Since the publication of that piece, in the New York Herald-Tribune in 1924, a hell of a lot's changed in the sportswriting world. Plenty of those changes have been for the better; so many more people have an opportunity to write for a big audience now, whether that's through traditional outlets or non-traditional blogs, and that's led to a much greater diversity of information and perspectives than was ever available in Rice's day. I think we've partially lost something along the way too, though; especially in the traditional outlets, there's been a lot of blowback against far-flung analogies and loquacious wording. To me, that's a loss. Not everyone needs to write like Rice, one of my favourite sportswriters (unlike the site that bears his name today) and his contemporaries, but I think there's a lot to admire in what they did, and it shouldn't be so casually dismissed.

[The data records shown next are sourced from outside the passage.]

Relaxed structures from a DFT study of Mo(CH2CHCH2)Cp(CO)2 adsorbed on Mo(110) precovered with 1.1 (Cp) per nm²

They can include metastable forms and reference structures, such as a clean host or a free molecule. Learned potentials proposed many of the starting structures, and made any amorphous part.

A slab (C20H20Mo101O2), relaxed in rev-vdW-DF2 with the first 50 atoms held:
143
Lattice="13.6343 0 0 -4.5448 12.8545 0 0 0 25" pbc="T T F"
Mo 0 0 6
Mo 2.727 0 6
Mo 5.454 0 6
Mo 8.181 0 6
Mo 10.907 0 6
Mo -0.909 2.571 6
Mo 1.818 2.571 6
Mo 4.545 2.571 6
Mo 7.272 2.571 6
Mo 9.998 2.571 6
Mo -1.818 5.142 6
Mo 0.909 5.142 6
Mo 3.636 5.142 6
Mo 6.363 5.142 6
Mo 9.089 5.142 6
Mo -2.727 7.713 6
Mo 0 7.713 6
Mo 2.727 7.713 6
Mo 5.454 7.713 6
Mo 8.181 7.713 6
Mo -3.636 10.284 6
Mo -0.909 10.284 6
Mo 1.818 10.284 6
Mo 4.545 10.284 6
Mo 7.272 10.284 6
Mo 0.909 1.286 8.226
Mo 3.636 1.286 8.226
Mo 6.363 1.286 8.226
Mo 9.089 1.286 8.226
Mo 11.816 1.286 8.226
Mo 0 3.856 8.226
Mo 2.727 3.856 8.226
Mo 5.454 3.856 8.226
Mo 8.181 3.856 8.226
Mo 10.907 3.856 8.226
Mo -0.909 6.427 8.226
Mo 1.818 6.427 8.226
Mo 4.545 6.427 8.226
Mo 7.272 6.427 8.226
Mo 9.999 6.427 8.226
Mo -1.818 8.998 8.226
Mo 0.909 8.998 8.226
Mo 3.636 8.998 8.226
Mo 6.363 8.998 8.226
Mo 9.089 8.998 8.226
Mo -2.727 11.569 8.226
Mo 0 11.569 8.226
Mo 2.727 11.569 8.226
Mo 5.454 11.569 8.226
Mo 8.181 11.569 8.226
Mo 9.973 2.545 10.441
Mo 11.811 5.149 10.443
Mo -2.712 7.741 10.412
Mo 0.025 7.727 10.447
Mo 2.744 7.734 10.437
Mo 7.294 10.249 10.45
Mo -3.627 10.285 10.428
Mo 4.569 10.298 10.425
Mo 0.89 12.843 10.425
Mo 6.369 12.841 10.43
Mo 9.087 12.849 10.448
Mo 2.708 0.016 10.481
Mo -0.91 2.571 10.495
Mo 1.801 2.594 10.463
Mo 4.531 2.552 10.454
Mo 7.25 2.571 10.451
Mo 0.884 5.149 10.476
Mo 3.619 5.144 10.458
Mo 6.348 5.128 10.464
Mo 9.075 5.122 10.469
Mo 5.471 7.707 10.472
Mo 8.202 7.695 10.47
Mo -0.908 10.294 10.479
Mo 1.824 10.295 10.458
Mo 3.616 12.852 10.457
Mo 9.154 1.22 12.575
Mo 3.675 1.292 12.567
Mo 6.369 1.29 12.597
Mo 2.74 3.849 12.563
Mo 10.842 3.78 12.597
Mo 5.374 3.933 12.631
Mo -0.953 6.447 12.609
Mo 10.07 6.444 12.592
Mo -1.831 9.007 12.554
Mo 3.63 9.001 12.609
Mo 6.359 9.042 12.57
Mo 0.021 11.59 12.582
Mo 2.711 11.574 12.564
Mo 5.435 11.575 12.556
Mo 8.21 11.609 12.582
Mo 11.824 1.25 12.705
Mo 0.919 1.357 12.723
Mo 0.005 3.917 12.659
Mo 1.83 6.436 12.669
Mo 7.297 6.43 12.679
Mo 4.542 6.503 12.698
Mo 9.119 8.949 12.686
Mo 0.953 9.007 12.701
Mo -2.77 11.583 12.708
Mo 8.071 3.816 12.829
C 11.311 5.188 14.063
C 8.621 7.208 14.166
C 7.859 2.015 14.312
O -0.998 5.292 14.395
H 6.909 1.423 14.593
O 8.589 8.462 14.64
C 9.301 11.82 14.647
C 8.061 12.677 14.641
H 8.711 1.415 14.736
C 6.493 4.028 14.66
C 1.369 7.806 14.737
C 3.759 7.881 14.658
C 2.519 8.738 14.651
C 13.07 1.227 14.768
H 5.617 3.323 14.787
C 3.289 6.479 14.751
C -3.188 12.746 14.771
Mo 9.433 5.409 14.93
C 1.855 6.456 14.909
C 0.87 1.241 14.957
C 7.782 3.374 14.952
H 0.394 8.101 15.138
H 12.444 2.022 15.186
H 6.327 4.975 15.191
H 3.908 5.672 15.156
H 9.287 10.881 15.208
H 7.199 12.342 15.226
H -2.221 12.439 15.181
H 4.614 8.208 15.257
H 2.517 9.652 15.251
H 1.279 5.649 15.36
H 1.424 2.033 15.457
H 8.205 3.413 15.957
H 10.8 7.749 16.232
H -1.651 5.347 16.603
C 10.314 6.837 16.572
C 10.931 5.567 16.755
H 8.186 7.488 16.815
C 8.924 6.694 16.872
C 9.928 4.638 17.142
C 8.686 5.347 17.226
H 10.088 3.583 17.354
H 7.72 4.928 17.499

A slab (C20H20Mo101O2), relaxed in rev-vdW-DF2 with the first 50 atoms held:
143
Lattice="13.6343 0 0 -4.5448 12.8545 0 0 0 25" pbc="T T F"
Mo 0 0 6
Mo 2.727 0 6
Mo 5.454 0 6
Mo 8.181 0 6
Mo 10.907 0 6
Mo -0.909 2.571 6
Mo 1.818 2.571 6
Mo 4.545 2.571 6
Mo 7.272 2.571 6
Mo 9.998 2.571 6
Mo -1.818 5.142 6
Mo 0.909 5.142 6
Mo 3.636 5.142 6
Mo 6.363 5.142 6
Mo 9.089 5.142 6
Mo -2.727 7.713 6
Mo 0 7.713 6
Mo 2.727 7.713 6
Mo 5.454 7.713 6
Mo 8.181 7.713 6
Mo -3.636 10.284 6
Mo -0.909 10.284 6
Mo 1.818 10.284 6
Mo 4.545 10.284 6
Mo 7.272 10.284 6
Mo 0.909 1.286 8.226
Mo 3.636 1.286 8.226
Mo 6.363 1.286 8.226
Mo 9.089 1.286 8.226
Mo 11.816 1.286 8.226
Mo 0 3.856 8.226
Mo 2.727 3.856 8.226
Mo 5.454 3.856 8.226
Mo 8.181 3.856 8.226
Mo 10.907 3.856 8.226
Mo -0.909 6.427 8.226
Mo 1.818 6.427 8.226
Mo 4.545 6.427 8.226
Mo 7.272 6.427 8.226
Mo 9.999 6.427 8.226
Mo -1.818 8.998 8.226
Mo 0.909 8.998 8.226
Mo 3.636 8.998 8.226
Mo 6.363 8.998 8.226
Mo 9.089 8.998 8.226
Mo -2.727 11.569 8.226
Mo 0 11.569 8.226
Mo 2.727 11.569 8.226
Mo 5.454 11.569 8.226
Mo 8.181 11.569 8.226
Mo 9.981 2.55 10.45
Mo 7.251 2.558 10.448
Mo 3.628 5.133 10.446
Mo 6.351 5.098 10.431
Mo -2.71 7.741 10.41
Mo 0.003 7.741 10.439
Mo 2.729 7.711 10.443
Mo -3.628 10.295 10.42
Mo 0.916 12.828 10.44
Mo 6.377 12.85 10.414
Mo 9.088 12.853 10.446
Mo 2.715 0.022 10.48
Mo 4.533 2.541 10.472
Mo 1.797 2.598 10.456
Mo 12.719 2.579 10.493
Mo 9.073 5.131 10.463
Mo -1.824 5.156 10.451
Mo 0.887 5.163 10.489
Mo 5.454 7.702 10.472
Mo 8.178 7.723 10.469
Mo -0.922 10.316 10.457
Mo 1.833 10.274 10.472
Mo 4.573 10.283 10.466
Mo 7.277 10.259 10.462
Mo 3.636 12.85 10.45
Mo 9.154 1.246 12.54
Mo 0.864 8.988 12.549
Mo 3.679 1.301 12.572
Mo 6.394 1.268 12.612
Mo 10.834 3.819 12.601
Mo 2.709 3.886 12.577
Mo 5.366 3.928 12.649
Mo 4.554 6.408 12.569
Mo 7.254 6.365 12.595
Mo 1.828 6.457 12.563
Mo 10.06 6.495 12.602
Mo -1.841 9.033 12.562
Mo 9.139 8.98 12.627
Mo 5.439 11.527 12.608
Mo -0.006 11.589 12.569
Mo 8.235 11.644 12.562
Mo 11.828 1.268 12.689
Mo 0.94 1.365 12.703
Mo 0.002 3.941 12.681
Mo -0.923 6.469 12.66
Mo 3.635 8.947 12.704
Mo 2.762 11.536 12.681
Mo -2.768 11.585 12.713
Mo 8.082 3.806 12.812
Mo 6.388 9.055 12.824
C 11.254 5.246 14.074
C 8.476 7.237 14.052
C 7.89 2.014 14.323
O -1.049 5.285 14.412
O 8.144 8.511 14.447
H 6.949 1.407 14.608
C 4.317 11.263 14.645
C 9.289 11.872 14.636
C 8.077 12.775 14.617
H 8.759 1.448 14.747
C 6.498 4.014 14.656
C 3.139 10.369 14.741
C 5.534 10.358 14.674
C 13.132 1.306 14.753
H 5.626 3.301 14.782
C 5.01 8.973 14.789
C -3.173 12.763 14.764
C 0.929 1.274 14.943
C 7.793 3.38 14.949
Mo 9.362 5.508 14.918
C 3.573 9.007 14.942
H 2.17 10.704 15.125
H 12.53 2.119 15.17
H 6.313 4.96 15.181
H 5.595 8.161 15.23
H 9.239 10.942 15.212
H -2.215 12.429 15.174
H 7.209 12.478 15.214
H 6.372 10.648 15.318
H 4.341 12.161 15.271
H 1.509 2.057 15.427
H 2.98 8.23 15.42
H 8.231 3.442 15.947
H 10.563 7.966 16.166
C 10.126 7.035 16.521
H -1.748 5.655 16.604
C 10.82 5.813 16.742
H 7.957 7.558 16.72
C 8.742 6.811 16.804
C 9.871 4.832 17.145
C 8.585 5.461 17.198
H 10.095 3.796 17.392
H 7.645 4.988 17.47

A slab (C20H20Mo101O2), relaxed in rev-vdW-DF2 with the first 50 atoms held:
143
Lattice="13.6343 0 0 -4.5448 12.8545 0 0 0 25" pbc="T T F"
Mo 0 0 6
Mo 2.727 0 6
Mo 5.454 0 6
Mo 8.181 0 6
Mo 10.907 0 6
Mo -0.909 2.571 6
Mo 1.818 2.571 6
Mo 4.545 2.571 6
Mo 7.272 2.571 6
Mo 9.998 2.571 6
Mo -1.818 5.142 6
Mo 0.909 5.142 6
Mo 3.636 5.142 6
Mo 6.363 5.142 6
Mo 9.089 5.142 6
Mo -2.727 7.713 6
Mo 0 7.713 6
Mo 2.727 7.713 6
Mo 5.454 7.713 6
Mo 8.181 7.713 6
Mo -3.636 10.284 6
Mo -0.909 10.284 6
Mo 1.818 10.284 6
Mo 4.545 10.284 6
Mo 7.272 10.284 6
Mo 0.909 1.286 8.226
Mo 3.636 1.286 8.226
Mo 6.363 1.286 8.226
Mo 9.089 1.286 8.226
Mo 11.816 1.286 8.226
Mo 0 3.856 8.226
Mo 2.727 3.856 8.226
Mo 5.454 3.856 8.226
Mo 8.181 3.856 8.226
Mo 10.907 3.856 8.226
Mo -0.909 6.427 8.226
Mo 1.818 6.427 8.226
Mo 4.545 6.427 8.226
Mo 7.272 6.427 8.226
Mo 9.999 6.427 8.226
Mo -1.818 8.998 8.226
Mo 0.909 8.998 8.226
Mo 3.636 8.998 8.226
Mo 6.363 8.998 8.226
Mo 9.089 8.998 8.226
Mo -2.727 11.569 8.226
Mo 0 11.569 8.226
Mo 2.727 11.569 8.226
Mo 5.454 11.569 8.226
Mo 8.181 11.569 8.226
Mo 0.018 0.017 10.447
Mo 8.174 0.012 10.421
Mo 9.977 2.542 10.441
Mo 1.803 2.594 10.431
Mo -1.816 5.143 10.442
Mo 3.635 5.138 10.429
Mo -2.72 7.746 10.427
Mo 0.004 7.726 10.411
Mo 1.826 10.3 10.446
Mo 9.986 10.306 10.444
Mo 0.898 12.847 10.433
Mo 2.74 0.011 10.467
Mo 4.523 2.562 10.458
Mo 7.247 2.572 10.459
Mo 12.718 2.583 10.478
Mo 0.896 5.146 10.486
Mo 6.36 5.125 10.463
Mo 9.08 5.12 10.47
Mo 2.72 7.725 10.464
Mo 5.454 7.713 10.476
Mo 8.19 7.694 10.486
Mo -0.913 10.297 10.484
Mo 4.557 10.29 10.453
Mo 7.298 10.26 10.457
Mo 6.388 12.835 10.459
Mo 9.114 1.209 12.549
Mo -1.866 8.993 12.52
Mo 5.438 11.55 12.548
Mo 0.886 1.297 12.618
Mo 3.667 1.296 12.576
Mo 6.348 1.317 12.563
Mo 10.854 3.755 12.611
Mo 2.705 3.869 12.583
Mo 5.365 3.963 12.648
Mo -0.922 6.438 12.607
Mo 1.865 6.417 12.555
Mo 10.094 6.421 12.585
Mo 4.531 6.454 12.589
Mo 6.284 9.015 12.583
Mo 2.695 11.526 12.596
Mo 11.855 1.29 12.7
Mo 0.019 3.906 12.693
Mo 7.312 6.436 12.718
Mo 9.083 8.938 12.693
Mo 0.879 8.953 12.68
Mo 3.619 9.039 12.719
Mo 8.176 11.538 12.681
Mo -2.754 11.625 12.686
Mo 0.031 11.597 12.701
Mo 8.089 3.832 12.807
C 11.344 5.178 14.055
C 8.691 7.206 14.183
C 7.84 2.018 14.295
O -0.962 5.264 14.384
C 1.009 0.14 14.646
H 6.868 1.474 14.576
C 6.535 4.08 14.643
C 2.819 10.395 14.646
C 1.585 11.267 14.633
C -0.223 1.01 14.66
H 8.674 1.395 14.724
O 8.75 8.444 14.681
C 0.429 10.343 14.734
C -4.015 11.594 14.744
C 12.259 0.088 14.763
H 5.627 3.407 14.76
C 2.338 8.997 14.752
C 7.798 3.382 14.933
Mo 9.471 5.385 14.931
C 0.901 8.99 14.918
C 8.187 11.59 14.924
H -0.539 10.655 15.141
H -3.41 10.775 15.144
H 11.288 0.397 15.161
H 1.871 0.457 15.241
H 6.387 5.021 15.187
H 2.948 8.193 15.174
H 1.59 12.171 15.249
H -0.209 1.925 15.259
H 3.668 10.715 15.258
H 0.335 8.189 15.389
H 7.627 10.768 15.366
H 8.227 3.409 15.936
H 10.831 7.715 16.252
H -1.599 5.316 16.582
C 10.356 6.795 16.586
C 10.983 5.528 16.747
C 8.97 6.641 16.896
H 8.224 7.429 16.853
C 9.99 4.588 17.132
C 8.744 5.288 17.236
H 10.159 3.531 17.328
H 7.783 4.861 17.514

A slab (C20H20Mo101O2), relaxed in rev-vdW-DF2 with the first 50 atoms held:
143
Lattice="13.6343 0 0 -4.5448 12.8545 0 0 0 25" pbc="T T F"
Mo 0 0 6
Mo 2.727 0 6
Mo 5.454 0 6
Mo 8.181 0 6
Mo 10.907 0 6
Mo -0.909 2.571 6
Mo 1.818 2.571 6
Mo 4.545 2.571 6
Mo 7.272 2.571 6
Mo 9.998 2.571 6
Mo -1.818 5.142 6
Mo 0.909 5.142 6
Mo 3.636 5.142 6
Mo 6.363 5.142 6
Mo 9.089 5.142 6
Mo -2.727 7.713 6
Mo 0 7.713 6
Mo 2.727 7.713 6
Mo 5.454 7.713 6
Mo 8.181 7.713 6
Mo -3.636 10.284 6
Mo -0.909 10.284 6
Mo 1.818 10.284 6
Mo 4.545 10.284 6
Mo 7.272 10.284 6
Mo 0.909 1.286 8.226
Mo 3.636 1.286 8.226
Mo 6.363 1.286 8.226
Mo 9.089 1.286 8.226
Mo 11.816 1.286 8.226
Mo 0 3.856 8.226
Mo 2.727 3.856 8.226
Mo 5.454 3.856 8.226
Mo 8.181 3.856 8.226
Mo 10.907 3.856 8.226
Mo -0.909 6.427 8.226
Mo 1.818 6.427 8.226
Mo 4.545 6.427 8.226
Mo 7.272 6.427 8.226
Mo 9.999 6.427 8.226
Mo -1.818 8.998 8.226
Mo 0.909 8.998 8.226
Mo 3.636 8.998 8.226
Mo 6.363 8.998 8.226
Mo 9.089 8.998 8.226
Mo -2.727 11.569 8.226
Mo 0 11.569 8.226
Mo 2.727 11.569 8.226
Mo 5.454 11.569 8.226
Mo 8.181 11.569 8.226
Mo 8.166 0.006 10.447
Mo 9.976 2.543 10.438
Mo -1.814 5.143 10.44
Mo 3.634 5.136 10.436
Mo -2.712 7.746 10.429
Mo -0.002 7.722 10.392
Mo 2.731 7.71 10.447
Mo -3.637 10.292 10.422
Mo 1.809 10.275 10.443
Mo 7.29 10.253 10.434
Mo 6.368 12.836 10.438
Mo 9.091 12.847 10.446
Mo 2.723 0.016 10.488
Mo -0.907 2.566 10.494
Mo 1.797 2.589 10.453
Mo 4.527 2.558 10.459
Mo 7.25 2.576 10.46
Mo 6.359 5.128 10.465
Mo 9.079 5.126 10.468
Mo 0.896 5.151 10.486
Mo 5.454 7.714 10.476
Mo 8.195 7.7 10.485
Mo -0.929 10.304 10.466
Mo 4.54 10.293 10.476
Mo 0.91 12.835 10.453
Mo -1.854 9.027 12.537
Mo 9.151 1.232 12.563
Mo 3.683 1.328 12.562
Mo 6.368 1.341 12.575
Mo 10.857 3.778 12.589
Mo 2.728 3.899 12.582
Mo 5.373 3.973 12.642
Mo 1.867 6.447 12.56
Mo 10.098 6.436 12.586
Mo -0.896 6.473 12.618
Mo 4.532 6.487 12.603
Mo 0.919 9.008 12.575
Mo 6.321 9.048 12.576
Mo 5.478 11.585 12.556
Mo 8.211 11.601 12.585
Mo 11.834 1.263 12.701
Mo 0.919 1.359 12.725
Mo 0.016 3.934 12.683
Mo 7.311 6.444 12.705
Mo 3.599 8.998 12.721
Mo 9.099 8.961 12.689
Mo -2.764 11.589 12.703
Mo 0.018 11.56 12.682
Mo 2.735 11.577 12.692
Mo 8.093 3.843 12.801
C 11.346 5.184 14.045
C 8.683 7.213 14.173
C 7.869 2.076 14.297
O -0.956 5.267 14.37
H 6.901 1.528 14.585
C 6.554 4.134 14.634
C 0.759 10.094 14.635
C 9.296 11.821 14.647
C 8.06 12.682 14.644
H 8.713 1.464 14.724
O 8.693 8.457 14.663
C 1.98 9.219 14.65
C 1.244 11.489 14.744
C 13.072 1.23 14.77
H 5.651 3.46 14.768
C 3.142 10.129 14.76
C -3.191 12.746 14.771
C 7.825 3.445 14.936
Mo 9.477 5.406 14.935
C 2.678 11.489 14.927
C 0.872 1.243 14.957
H 12.448 2.027 15.189
H 6.405 5.082 15.167
H 1.956 8.293 15.23
H -0.118 9.777 15.207
H 4.102 9.811 15.181
H 9.283 10.883 15.209
H 0.631 12.3 15.151
H 7.197 12.349 15.229
H -2.227 12.438 15.189
H 3.241 12.275 15.43
H 1.425 2.037 15.456
H 8.225 3.456 15.953
H 10.824 7.763 16.214
H -1.58 5.383 16.562
C 10.36 6.844 16.563
C 11.001 5.584 16.733
H 8.225 7.461 16.842
C 8.978 6.68 16.887
C 10.019 4.639 17.137
C 8.769 5.33 17.247
H 10.199 3.587 17.345
H 7.814 4.897 17.539

A slab (C20H20Mo101O2), relaxed in rev-vdW-DF2 with the first 50 atoms held:
143
Lattice="13.6343 0 0 -4.5448 12.8545 0 0 0 30" pbc="T T F"
Mo 0 0 6
Mo 2.727 0 6
Mo 5.454 0 6
Mo 8.181 0 6
Mo 10.907 0 6
Mo -0.909 2.571 6
Mo 1.818 2.571 6
Mo 4.545 2.571 6
Mo 7.272 2.571 6
Mo 9.998 2.571 6
Mo -1.818 5.142 6
Mo 0.909 5.142 6
Mo 3.636 5.142 6
Mo 6.363 5.142 6
Mo 9.089 5.142 6
Mo -2.727 7.713 6
Mo 0 7.713 6
Mo 2.727 7.713 6
Mo 5.454 7.713 6
Mo 8.181 7.713 6
Mo -3.636 10.284 6
Mo -0.909 10.284 6
Mo 1.818 10.284 6
Mo 4.545 10.284 6
Mo 7.272 10.284 6
Mo 0.909 1.286 8.226
Mo 3.636 1.286 8.226
Mo 6.363 1.286 8.226
Mo 9.089 1.286 8.226
Mo 11.816 1.286 8.226
Mo 0 3.856 8.226
Mo 2.727 3.856 8.226
Mo 5.454 3.856 8.226
Mo 8.181 3.856 8.226
Mo 10.907 3.856 8.226
Mo -0.909 6.427 8.226
Mo 1.818 6.427 8.226
Mo 4.545 6.427 8.226
Mo 7.272 6.427 8.226
Mo 9.999 6.427 8.226
Mo -1.818 8.998 8.226
Mo 0.909 8.998 8.226
Mo 3.636 8.998 8.226
Mo 6.363 8.998 8.226
Mo 9.089 8.998 8.226
Mo -2.727 11.569 8.226
Mo 0 11.569 8.226
Mo 2.727 11.569 8.226
Mo 5.454 11.569 8.226
Mo 8.181 11.569 8.226
Mo 10.914 0.01 10.444
Mo 7.262 2.574 10.447
Mo 12.712 2.552 10.428
Mo 0.899 5.128 10.441
Mo 6.374 5.135 10.441
Mo 9.084 5.153 10.45
Mo 2.72 7.704 10.412
Mo -3.629 10.275 10.447
Mo -0.919 10.291 10.441
Mo 4.537 10.272 10.445
Mo -1.806 12.852 10.45
Mo 1.817 2.562 10.453
Mo 4.534 2.578 10.462
Mo 9.987 2.579 10.469
Mo 11.809 5.138 10.454
Mo 3.63 5.15 10.478
Mo -2.715 7.705 10.463
Mo 0.01 7.71 10.479
Mo 5.456 7.702 10.458
Mo 8.175 7.724 10.463
Mo 1.808 10.281 10.459
Mo 7.263 10.291 10.474
Mo -4.533 12.847 10.469
Mo 3.646 12.849 10.474
Mo 0.922 12.852 10.464
Mo 0.939 1.265 12.574
Mo 3.625 1.301 12.604
Mo 6.366 1.297 12.592
Mo 9.07 1.334 12.569
Mo 11.832 1.307 12.557
Mo 0.014 3.876 12.604
Mo 5.477 3.851 12.591
Mo 8.17 3.879 12.609
Mo 10.878 3.877 12.575
Mo 4.61 6.41 12.552
Mo 7.284 6.436 12.597
Mo 10.017 6.421 12.604
Mo -1.829 9.017 12.592
Mo 3.66 9.031 12.576
Mo 9.1 9.004 12.591
Mo 0.871 9.053 12.553
Mo -2.702 11.567 12.608
Mo 0.005 11.585 12.597
Mo 8.233 11.567 12.568
Mo 2.692 3.849 12.699
Mo -0.903 6.389 12.705
Mo 1.846 6.469 12.669
Mo 6.33 8.998 12.703
Mo 2.738 11.537 12.705
Mo 5.487 11.617 12.703
C 1.132 4.14 14.635
C -0.101 5.008 14.647
C 4.748 9.255 14.634
C 3.515 10.119 14.638
C 2.288 5.065 14.731
C 0.374 6.408 14.75
C 5.902 10.176 14.753
C 3.989 11.518 14.755
C 1.81 6.419 14.91
C 5.422 11.527 14.94
H 3.259 4.759 15.137
H 1.127 3.219 15.224
H -0.961 4.689 15.243
H -0.239 7.208 15.18
H 4.736 8.342 15.235
H 2.661 9.796 15.241
H 6.865 9.865 15.17
H 3.369 12.318 15.171
H 2.371 7.212 15.4
H 5.981 12.322 15.428
H 0.91 4.449 17.265
O 3.539 8.042 17.546
H 3.563 4.375 17.76
O -0.398 7.866 18.055
C 1.374 4.359 18.244
C 2.915 7.39 18.291
C 2.772 4.314 18.505
C 0.448 7.286 18.611
C 0.689 4.241 19.494
Mo 1.864 6.271 19.48
H -0.389 4.208 19.63
C 2.958 4.174 19.907
H 3.916 4.112 20.419
H 3.228 8.665 20.422
C 1.671 4.128 20.519
C 3.241 7.638 20.788
H 0.666 8.581 20.782
H 4.233 7.242 21.011
C 0.824 7.559 21.127
C 2.124 7.142 21.508
H 1.474 4.005 21.581
H -0.04 7.098 21.61
H 2.256 6.345 22.243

One of the main criticisms of extensive analogies like the one Rice uses here is that they trivialize real-world events (cyclones, death, destruction and the like), and that's partially fair. Yes, football (and other sports) are nowhere near close to actual battles or disasters, and they shouldn't be seen as such. From here, there's always plenty of room for analogies, though. It's like reading or watching fantasy or science fiction books or novels; you know it's not strictly reality, but that doesn't make it invalid. That's why this corner will always support brilliant efforts along those lines, such as everything ever done by Bring Your Champions, They're Our Meat. It's also behind our ongoing silliness in everything from Tebow showtunes to Lord of the Rings/CFL comparisons. Of course, they're not strictly accurate, and they don't tell the whole story, so there's always plenty of room for traditional news pieces as well. It's just worth pointing out that sometimes it can be much more enjoyable to read something where someone lets their imagination fly. Imagine if Rice had today's editors hacking and slashing the above piece of his? You'd wind up with something like this:

"Notre Dame beat Army 13-7 thanks to the efforts of four stars in front of a crowd estimated at 55,000."

And I doubt that game recap would be remembered almost 100 years later.

This touches on objectivity versus fandom a bit, but that's a complex issue that deserves more discussion of its own. Suffice it to say that from this corner, there are plenty of merits to both approaches. Root for whoever you like or don't root at all, but don't let anyone else make that decision for you. Over here, though, rather than root for Notre Dame or Alabama, I'm firmly in the corner of the sportswriters, particularly those who are willing to take a few leaps Rice-style rather than insisting on dull, just-the-facts takes on everything. That's why I'm wearing this shirt tonight; it's not an endorsement of the Irish, but an endorsement of one of their most famed chroniclers:


War Damn Sportswriting. Roll Tweets.